To avoid the failure of its mission in Iraq, the George W. Bush
administration has been driven to seek the help of two major enemies –
the
Sunni insurgents and the government of Iran – but both initiatives have
failed to make progress because officials were not given any real
negotiating authority.

U.S. officials in Baghdad are now pursuing contacts with both declared
enemies, with the aim of obtaining their cooperation in overcoming
otherwise
seemingly insurmountable obstacles to success in Iraq. In both cases,
however, the White House has been unwilling to approve concessions
required
to reach a deal benefiting both sides.

Administration policymakers have apparently recognized that, without
the
help of Iran and the Sunni insurgent leaders, it faces the likelihood
of
spiraling sectarian violence, undiminished Sunni armed resistance,
al-Qaeda
terrorist havens, and predominant Iranian political influence.

Some U.S. officials came to realize in 2005 that U.S. policy was
leading to
consequences that contradicted its larger interests. Its main Iraqi
allies,
the militant Shi’ite parties, were aligned with its main enemy, Iran,
while
U.S. forces were fighting against Sunni insurgent organizations whose
longer-term interests lay in opposing both al-Qaeda and Iran.

Iran held a strong and possibly decisive influence in Iraq because of
its
close ties with militant Shi’ite political-military groups. The extent
of
that influence was driven home last July when Iraq’s Defense Minister
Saadoun Dulaimi, on a visit to the Iranian capital, discussed possible
military cooperation between the two countries, only to back away under
U.S.
pressure.

But U.S. Ambassador Zalmay Khalilzad recognized that it might be
necessary
to use Iran’s influence to induce more moderate behavior by the Shi’ite
parties.

Meanwhile, U.S. officials figured out, belatedly, that Sunni insurgent
organizations could actually help advance U.S. interests in eliminating
terrorist havens in Iraq, as well as limiting Iranian influence.

They recognized that the secular and Ba’athist Sunni insurgent leaders
are
strongly opposed to the Zarqawi organization’s ideology and tactics,
and
have even clashed with the al Qaeda-related groups on some occasions.

Furthermore, like the Sunni political leaders who ran in the December
parliamentary elections, the leaders of Sunni insurgent groups are
strongly
opposed to Iranian influence in Iraq. Thus, the Sunnis fighting against
the
occupation actually represented potential allies.

_DIRECTIONS FOR THIS TASK_
Check each statement against the article on U.S. contacts with Sunni insurgents and Iran. For each, answer yes if it agrees with the article or no if it does not, and quote the exact words that decide it. (a) The White House has been willing to approve the concessions needed to reach a deal benefiting both sides. (b) Saadoun Dulaimi discussed possible military cooperation while visiting the Iranian capital. (c) The leaders of Sunni insurgent groups support Iranian influence in Iraq.

_PROVIDED DATA_
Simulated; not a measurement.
{"material": "amorphous SiO₂/largely crystalline HfO₂ with an oxide layer of Ba, at 10.9×10¹⁴ cations/cm²", "family": "thinner and thicker dipole layers between amorphous silica and largely crystalline hafnia", "design": {"dopant": "Ba", "codopant": null, "share": 50, "cations": 12}, "added_cations_1e14_per_cm2": {"Ba": 10.88}, "method": "Learned potentials made this structure. NEP89 quenched the two films, and PET-MAD relaxed them, and then, with every mass set to 25 u, melted the middle of the stack at 5000 K, held it at 3200 K for 4.5 ps, cooled it to 1400 K in 9 ps and then to 100 K, and relaxed it. r²SCAN at 500 eV (PAW, Γ point, dipole correction) then relaxed it for up to 12 steps, towards 0.12 eV/Å. Atoms tagged 0 stayed where the potentials put them, and those tagged 2 moved as one body. The undoped stacks' and crystalline oxides' values were calculated beforehand in the DFT code, with the same PAW files. A threshold shift is the vacuum step of a blank, which is the same stack with a layer of HfO₂, less this stack's. The blank's layer has as many cations as this one. What HSE06 adds to the blank is taken from a blank with eight. No cell was tested for whether bonds still join the silica to the hafnia.", "check_against_measurements": "At this dose the method failed its check. With La, Al and Y, mean shifts from the blank were 0.37 V off, where predicting no shift gives 0.29, though the three came out in the measured order. From the stack with no layer, which wasn't the check's zero, they were 0.20 V off. The measured values were interpolated or scaled from other doses, and the other elements and quantities are unchecked at this one. No measured shift was compared for Ba.", "limits": "There is no silicon channel, gate metal or fixed charge, and the layer was put at the interface by hand. The potentials have no explicit long-range electrostatics. PET-MAD's energies favour large dipoles more than r²SCAN's do, so it probably exaggerates differences between layers. The slab's free faces can set its gap. The melt's height is fixed by an assumed volume for each oxide, which the added thickness mostly repeats.", "note": "This is one small glass. Its step scatters from glass to glass by 0.6 to 1.2 V, depending on the layer, so only the mean of many is a prediction. A state's shares are as the DFT code divides it among the atoms, and another division would give other shares.", "zero_of_the_shifts": "The blank only adds HfO₂ to HfO₂, which should shift nothing, yet its vacuum step lies 0.41 ± 0.05 V from that of the stack with no layer, for an unknown cause. So the zero of these shifts is unsure by about that much, and those from the blank were mostly more negative than the measured ones.", "threshold_shift_of_all_cells_V": {"mean": -1.905, "standard_error": 0.092, "cells": 128, "mean_from_the_stack_with_no_layer": -1.495}, "r2SCAN": {"vacuum_step_hafnia_less_silica_eV": 0.288, "slab_gap_eV": 3.645, "highest_filled_state_shares": {"O": 0.93, "Si": 0.0, "Hf": 0.03, "Ba": 0.04}, "lowest_empty_state_shares": {"O": 0.66, "Si": 0.14, "Hf": 0.03, "Ba": 0.17}, "threshold_shift_V": -1.545, "largest_force_left_eV_per_angstrom": 0.297, "dopants": {"Ba": {"effective_coordination_number": 5.25, "oxygen_bond_angstrom": 2.687, "share_of_its_oxygens_on_Si": 0.58, "share_of_its_oxygens_on_Hf": 0.49}}, "Si_O_Si_bridges": 41, "oxygens_on_one_Si": 14, "O_O_bonds": 0}, "HSE06_on_that_structure": {"vacuum_step_hafnia_less_silica_eV": 0.208, "slab_gap_eV": 4.556}, "structure_from_the_learned_potentials": {"cell_angstrom": [10.5, 10.5, 31.0], "elements": "O Si Si O O Si Si O O Si O O Si O O O O O Si O O O O O O O O O Si O O Si O O O Si Si O O O Si O O O Si O O Si O O Si Si Si O Si O O O O Si O O Si Si Si O Si Si O O O O Hf Hf O Hf Hf O O O Hf Hf O O O O O O O O O O Hf O O O Hf Hf Hf O O O O O O Hf O Hf O O O O O O O O O Hf Hf Hf O O O Hf O O O Hf O O Hf Hf Hf O O Hf O O Hf O O Hf O Hf O Ba Ba O Ba Ba O O O O O Ba Ba Ba Ba O Ba Ba O Ba Ba O O O", "tags": "100010111110100100110000101010101110111100001000010111000110101000100110121112112212122212122221121221112221121211222221211111121211212222111122111111111111111111111111", "positions_angstrom": [[10.143, 0.058, 9.928], [2.773, 7.508, 5.99], [5.548, 6.995, 6.795], [3.584, 1.217, 7.736], [3.299, 0.405, 10.341], [3.217, 6.475, 8.501], [9.623, 5.608, 10.49], [3.887, 8.296, 13.959], [4.935, 9.599, 8.771], [5.404, 8.815, 13.472], [8.474, 2.383, 9.091], [2.497, 7.604, 7.59], [6.554, 1.581, 17.401], [8.548, 8.969, 5.833], [0.393, 4.509, 6.569], [0.546, 6.113, 11.184], [6.854, 7.806, 7.307], [10.115, 5.268, 8.932], [4.36, 0.528, 9.024], [4.229, 1.957, 12.254], [9.142, 8.653, 8.403], [6.147, 5.694, 6.033], [2.276, 0.732, 5.603], [8.913, 0.657, 7.37], [5.61, 2.22, 16.263], [10.33, 0.14, 5.225], [2.618, 10.402, 12.945], [8.212, 4.478, 7.276], [2.45, 8.834, 13.39], [4.796, 1.503, 5.453], [9.312, 4.141, 11.142], [2.027, 4.667, 6.523], [2.94, 6.72, 10.058], [1.372, 8.488, 14.534], [5.38, 1.723, 9.56], [0.05, 9.358, 8.823], [5.494, 3.34, 9.465], [8.546, 9.666, 11.958], [6.196, 7.535, 12.891], [2.007, 8.037, 12.069], [6.69, 4.342, 6.734], [7.545, 0.778, 5.109], [4.416, 7.71, 5.838], [2.776, 3.269, 6.113], [8.693, 0.265, 10.822], [5.593, 3.934, 7.876], [2.401, 5.958, 5.555], [9.656, 5.201, 7.385], [9.346, 6.672, 6.774], [8.455, 1.713, 11.585], [8.824, 0.057, 5.838], [3.787, 0.439, 11.897], [1.573, 7.288, 10.737], [0.875, 8.287, 9.691], [1.202, 10.078, 5.93], [2.55, 5.073, 8.011], [4.798, 6.534, 8.155], [3.637, 4.436, 12.792], [4.112, 3.828, 10.196], [6.364, 1.635, 5.866], [8.51, 6.674, 10.791], [6.475, 1.238, 7.448], [7.902, 3.314, 11.466], [3.366, 1.736, 6.22], [7.773, 1.135, 8.432], [0.888, 9.844, 7.521], [3.437, 3.342, 11.647], [8.456, 7.984, 7.098], [6.737, 3.186, 5.621], [5.046, 9.892, 12.202], [7.569, 0.018, 9.641], [1.851, 8.677, 5.337], [4.69, 3.715, 21.729], [4.6, 2.329, 25.465], [4.726, 4.697, 19.967], [8.101, 3.966, 21.691], [10.148, 0.803, 20.667], [2.849, 1.181, 25.889], [1.415, 1.771, 21.156], [9.356, 9.004, 16.928], [2.847, 10.247, 24.362], [6.353, 10.245, 24.36], [2.934, 9.992, 22.243], [4.6, 3.582, 23.883], [6.284, 4.959, 22.223], [6.352, 8.872, 25.83], [9.85, 8.872, 25.841], [8.111, 8.834, 23.878], [3.1, 5.513, 15.532], [2.848, 6.434, 25.89], [4.685, 9.996, 20.205], [4.6, 0.858, 24.074], [9.848, 4.992, 24.366], [8.1, 6.11, 24.07], [6.351, 1.18, 25.888], [1.158, 9.768, 20.241], [8.147, 8.774, 21.49], [4.6, 7.58, 25.462], [1.745, 6.861, 15.841], [1.092, 8.834, 23.878], [8.102, 3.584, 23.881], [9.865, 10.079, 22.252], [2.236, 7.775, 17.449], [6.275, 2.158, 18.889], [1.099, 0.861, 24.073], [2.846, 4.993, 24.368], [4.598, 6.107, 24.075], [0.934, 3.703, 21.574], [6.574, 2.524, 21.725], [6.351, 3.622, 25.836], [4.21, 1.984, 20.863], [8.102, 0.861, 24.07], [2.938, 0.772, 18.439], [6.502, 6.496, 18.074], [1.099, 3.583, 23.886], [2.846, 8.873, 25.83], [6.35, 6.432, 25.889], [8.102, 2.328, 25.464], [6.35, 4.994, 24.365], [6.185, 6.111, 19.968], [4.601, 8.832, 23.878], [1.37, 2.491, 16.316], [2.745, 7.509, 21.748], [6.141, 0.97, 20.608], [1.046, 4.255, 19.706], [4.642, 7.462, 19.93], [9.88, 4.831, 22.287], [8.101, 7.58, 25.461], [9.881, 7.659, 21.366], [9.846, 3.62, 25.84], [8.436, 10.108, 18.192], [2.87, 0.513, 20.373], [1.096, 7.581, 25.463], [10.053, 0.77, 18.664], [9.847, 6.428, 25.89], [9.85, 10.242, 24.364], [9.85, 1.177, 25.891], [1.097, 6.108, 24.074], [4.633, 8.558, 21.673], [8.092, 0.279, 20.39], [6.318, 10.039, 22.196], [1.078, 8.57, 21.861], [2.85, 3.623, 25.841], [1.099, 2.327, 25.468], [2.805, 4.477, 22.13], [6.352, 8.144, 10.204], [5.388, 5.237, 14.166], [9.51, 2.653, 21.017], [8.853, 7.694, 13.285], [0.606, 2.548, 9.436], [1.891, 2.961, 11.5], [8.085, 8.531, 19.441], [0.136, 5.795, 15.979], [8.118, 1.598, 16.91], [7.365, 3.629, 12.949], [1.227, 10.41, 16.822], [1.43, 3.771, 14.239], [10.015, 3.235, 17.808], [3.609, 3.072, 17.767], [6.466, 10.44, 17.695], [7.154, 1.313, 14.233], [4.921, 8.497, 17.601], [7.962, 5.041, 20.041], [9.104, 6.684, 18.161], [2.517, 6.258, 19.607], [6.552, 7.539, 21.552], [6.723, 3.807, 10.419], [6.17, 9.522, 14.655]]}, "structure_after_r2SCAN": {"cell_angstrom": [10.5, 10.5, 31.0], "elements": "O Si Si O O Si Si O O Si O O Si O O O O O Si O O O O O O O O O Si O O Si O O O Si Si O O O Si O O O Si O O Si O O Si Si Si O Si O O O O Si O O Si Si Si O Si Si O O O O Hf Hf O Hf Hf O O O Hf Hf O O O O O O O O O O Hf O O O Hf Hf Hf O O O O O O Hf O Hf O O O O O O O O O Hf Hf Hf O O O Hf O O O Hf O O Hf Hf Hf O O Hf O O Hf O O Hf O Hf O Ba Ba O Ba Ba O O O O O Ba Ba Ba Ba O Ba Ba O Ba Ba O O O", "tags": "100010111110100100110000101010101110111100001000010111000110101000100110121112112212122212122221121221112221121211222221211111121211212222111122111111111111111111111111", "positions_angstrom": [[10.126, 0.034, 9.948], [2.773, 7.508, 5.99], [5.548, 6.995, 6.795], [3.584, 1.217, 7.736], [3.195, 0.588, 10.242], [3.217, 6.475, 8.501], [9.622, 5.692, 10.469], [3.497, 8.787, 14.047], [4.919, 9.636, 8.856], [5.046, 8.964, 13.413], [8.481, 2.415, 9.014], [2.497, 7.604, 7.59], [6.19, 2.404, 16.758], [8.548, 8.969, 5.833], [0.393, 4.509, 6.569], [0.549, 6.195, 11.185], [6.854, 7.806, 7.307], [10.115, 5.268, 8.932], [4.358, 0.578, 9.031], [4.159, 2.16, 12.179], [9.142, 8.653, 8.403], [6.147, 5.694, 6.033], [2.276, 0.732, 5.603], [8.913, 0.657, 7.37], [5.21, 3.023, 15.645], [10.33, 0.14, 5.225], [2.313, 10.729, 12.716], [8.212, 4.478, 7.276], [2.155, 9.183, 13.186], [4.796, 1.503, 5.453], [9.382, 4.218, 11.157], [2.027, 4.667, 6.523], [2.937, 6.701, 10.055], [0.892, 8.889, 14.119], [5.37, 1.78, 9.573], [0.05, 9.358, 8.823], [5.519, 3.392, 9.46], [8.404, 9.758, 12.016], [5.649, 7.62, 12.811], [2.129, 8.19, 11.94], [6.69, 4.342, 6.734], [7.545, 0.778, 5.109], [4.416, 7.71, 5.838], [2.776, 3.269, 6.113], [8.678, 0.291, 10.854], [5.593, 3.934, 7.876], [2.401, 5.958, 5.555], [9.656, 5.201, 7.385], [9.346, 6.672, 6.774], [8.491, 1.804, 11.526], [8.824, 0.057, 5.838], [3.608, 0.684, 11.802], [1.596, 7.337, 10.711], [0.905, 8.289, 9.633], [1.202, 10.078, 5.93], [2.55, 5.073, 8.011], [4.798, 6.534, 8.155], [3.457, 4.667, 12.679], [4.177, 3.985, 10.162], [6.364, 1.635, 5.866], [8.455, 6.699, 10.611], [6.475, 1.238, 7.448], [7.953, 3.418, 11.419], [3.366, 1.736, 6.22], [7.773, 1.135, 8.432], [0.888, 9.844, 7.521], [3.391, 3.547, 11.554], [8.456, 7.984, 7.098], [6.737, 3.186, 5.621], [4.799, 10.109, 12.199], [7.563, 0.064, 9.655], [1.851, 8.677, 5.337], [4.423, 4.547, 21.005], [4.305, 3.243, 24.738], [4.544, 5.516, 19.242], [7.793, 4.796, 21.008], [9.844, 1.633, 19.897], [2.554, 2.095, 25.162], [1.117, 2.68, 20.196], [8.904, 9.8, 16.146], [2.552, 11.161, 23.635], [6.057, 11.159, 23.633], [2.599, 10.895, 21.517], [4.304, 4.496, 23.156], [5.999, 5.814, 21.504], [6.056, 9.786, 25.103], [9.555, 9.785, 25.114], [7.815, 9.748, 23.152], [2.67, 5.963, 15.351], [2.552, 7.347, 25.164], [4.414, 10.826, 19.537], [4.304, 1.772, 23.348], [9.552, 5.906, 23.639], [7.804, 7.024, 23.344], [6.055, 2.094, 25.161], [0.852, 10.613, 19.506], [7.836, 9.678, 20.836], [4.304, 8.494, 24.735], [1.305, 7.32, 15.442], [0.796, 9.748, 23.152], [7.807, 4.498, 23.155], [9.586, 10.971, 21.524], [1.465, 8.322, 17.041], [6.036, 3.04, 18.227], [0.803, 1.775, 23.346], [2.551, 5.907, 23.642], [4.303, 7.021, 23.349], [0.586, 4.552, 20.851], [6.248, 3.356, 21.051], [6.056, 4.536, 25.11], [3.9, 2.85, 20.056], [7.806, 1.775, 23.343], [2.7, 1.368, 17.676], [6.213, 7.292, 17.302], [0.803, 4.497, 23.159], [2.55, 9.787, 25.103], [6.054, 7.346, 25.162], [7.806, 3.242, 24.737], [6.054, 5.908, 23.638], [5.974, 6.972, 19.183], [4.305, 9.746, 23.152], [0.898, 3.187, 15.768], [2.485, 8.397, 21.06], [5.833, 1.822, 19.908], [0.519, 5.263, 19.033], [4.419, 8.297, 19.261], [9.558, 5.705, 21.564], [7.806, 8.494, 24.734], [9.598, 8.546, 20.65], [9.55, 4.534, 25.113], [8.032, 10.868, 17.493], [2.583, 1.321, 19.635], [0.801, 8.495, 24.736], [9.663, 1.511, 17.911], [9.551, 7.342, 25.164], [9.554, 11.156, 23.637], [9.554, 2.091, 25.164], [0.802, 7.022, 23.348], [4.388, 9.396, 20.99], [7.772, 1.102, 19.666], [6.042, 10.916, 21.496], [0.816, 9.451, 21.153], [2.554, 4.536, 25.114], [0.803, 3.241, 24.741], [2.501, 5.299, 21.332], [6.394, 8.149, 10.293], [5.226, 5.374, 14.174], [9.191, 3.458, 20.362], [8.402, 8.276, 14.135], [0.542, 2.539, 9.346], [1.872, 3.121, 11.291], [7.74, 9.319, 18.782], [-0.424, 6.444, 15.48], [7.729, 2.33, 16.2], [7.368, 3.77, 12.861], [0.859, 11.142, 16.151], [0.968, 4.302, 13.609], [9.491, 4.069, 17.135], [3.119, 3.807, 17.159], [6.048, 11.27, 17.054], [6.696, 1.478, 13.792], [4.476, 9.344, 16.978], [7.715, 5.847, 19.334], [9.349, 7.537, 18.16], [2.395, 6.931, 19.056], [6.286, 8.404, 20.894], [6.79, 3.857, 10.338], [6.001, 9.553, 14.535]]}, "run_times": ["melt and quench of 2 cells with the learned potential PET-MAD, 64 runs (168 atoms): 2,013 to 5,289 s each on 4 vCPUs (AMD EPYC, Intel Xeon).", "r²SCAN relaxation, 127 runs (168 atoms): 137 to 1,746 s each on 16 vCPUs (AMD EPYC, Intel Xeon).", "HSE06 single point, 4 runs (168 atoms): 495 to 1,125 s each on 16 vCPUs (AMD EPYC, Intel Xeon).", "r²SCAN relaxation (168 atoms): 643 s on 16 vCPUs (AMD EPYC)."]}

_TASK RESPONSE_
(a) No: "the White House has been unwilling to approve concessions required to reach a deal benefiting both sides."
(b) Yes: "Saadoun Dulaimi, on a visit to the Iranian capital, discussed possible military cooperation between the two countries"
(c) No: "the leaders of Sunni insurgent groups are strongly opposed to Iranian influence in Iraq."